ABSTRACT
This chapter describes the new monopsony and its implications for employment law. A monopsonistic labour market inefficiently employs too few workers and pays them below their marginal product. Traditionally, monopsony is a single isolated employer, but this does not describe modern, urban labour markets. Labour economists have recently shown that many employers face upward-sloping supply curves even when surrounded by competing employers because job search and mobility is costly. An upward-sloping supply curve, rather than single employer, is monopsony’s essence. ‘Sticky workers’ is a better moniker than ‘monopsony’ of this common problem.

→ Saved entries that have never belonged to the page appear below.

First-principles data

| Compound | Space group | Case | observed | Functional | Remark | Result |
|---|---|---|---|---|---|---|
| CsLiMgO2 | C2/m, monoclinic | - | - | evGW0@r²SCAN | - | calculated smallest direct gap 5.842 eV |
| Li2GeSeTe | P21/m | - | - | SCAN+rVV10 | - | calculated smallest direct gap 1.327 eV |
| WMo2Se2Te4 | P-6m2 | - | - | rVV10 | - | calculated smallest direct gap 0.553 eV |
| AgCuCdSnSeS3 | P1, triclinic | - | - | DFT-PBEsol | doubtful: the gap is so narrow that the bands may be crossed or inverted | calculated smallest direct gap 0.058 eV |
| ordered Mg0.4Hg0.2Zn0.4Te | R3m, rhombohedral | +4.5% shear strain between [0001] and [11-20] | - | DFT-PBEsol | - | calculated smallest direct gap 0.584 eV |
| KNa4CuO2Se | P4/mmm, tetragonal | - | - | DFT-HSE06 | - | calculated smallest direct gap 2.962 eV |
| LiVN2 | I-42d, tetragonal | - | - | DFT-HSE06 | - | calculated smallest direct gap 2.735 eV; hole mass (harmonic mean over directions) 1.306 m_e; shear modulus (Hill average) 54.85 GPa; Young's modulus (Hill average) 137.8 GPa; elastic constant C11 151.4 GPa; elastic constant C12 40.73 GPa |
| Mg3Ga2O6 | R3m, rhombohedral | -0.8% biaxial strain in the (0001) plane | - | r²SCANh | - | calculated smallest direct gap 4.308 eV |
| TlScCdF6 | P312, trigonal | on the lattice of CsScCdF6 | - | r²SCAN+SOC | - | calculated smallest direct gap 5.324 eV |
| ordered Sc0.8In0.2N | Immm, orthorhombic | - | - | vdW-DF-C09 | - | calculated smallest direct gap 0.750 eV |
| GeBi4Te7 | P-3m1, trigonal | -1% biaxial strain in the (0001) plane | unstrained GeBi4Te7 (P-3m1): band gap = 0.22 eV (0 K, intrinsic conductivity against temperature) | DFT-HSE06 | - | calculated smallest direct gap 1.030 eV |
| CsNaSe | P-6m2, hexagonal | on the lattice of CsNaS | - | DD-PBE0 | - | calculated smallest direct gap 3.393 eV |
| ZrGe2O6 | P-31m, trigonal | - | - | DFT-HSE06 | - | calculated smallest direct gap 5.507 eV |
| ordered Rb0.25K0.5Na0.25Br | P2/m, monoclinic | on the lattice of RbK2NaI4 | - | HSE12s | - | calculated smallest direct gap 4.900 eV |
| NS | P21/c | - | - | HLE17 | doubtful: a label or description may not fit the structure that was computed | calculated smallest direct gap 3.312 eV |
| Hf2SnS2Se4 | P3m1 | - | - | optB88-vdW | - | calculated smallest direct gap 1.286 eV |
| Li2MgGeTe4 | I-4, tetragonal | +1% biaxial strain in the (001) plane | - | optB86b-vdW | - | calculated smallest direct gap 1.348 eV |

Some policies (eg licensing requirements, noncompete agreements, and training-repayment agreements) exacerbate the sticky-worker problem. Other policies (eg minimum wage laws, antitrust law, and government job centres) combat worker stickiness. But just as unequal bargaining power can be overused, monopsony power (even in its modern form of upward-sloping supply curves and sticky workers) does not justify all employment regulation.
Schwab, Stewart Jon, Monopsony, Sticky Workers, and Bargaining Power (August 21, 2024), Cornell Legal Studies Research Paper; Oxford Handbook of the Law of Work (Guy Davidov, Brian Langille and Gillian LL Lester eds), 2024, 143-156.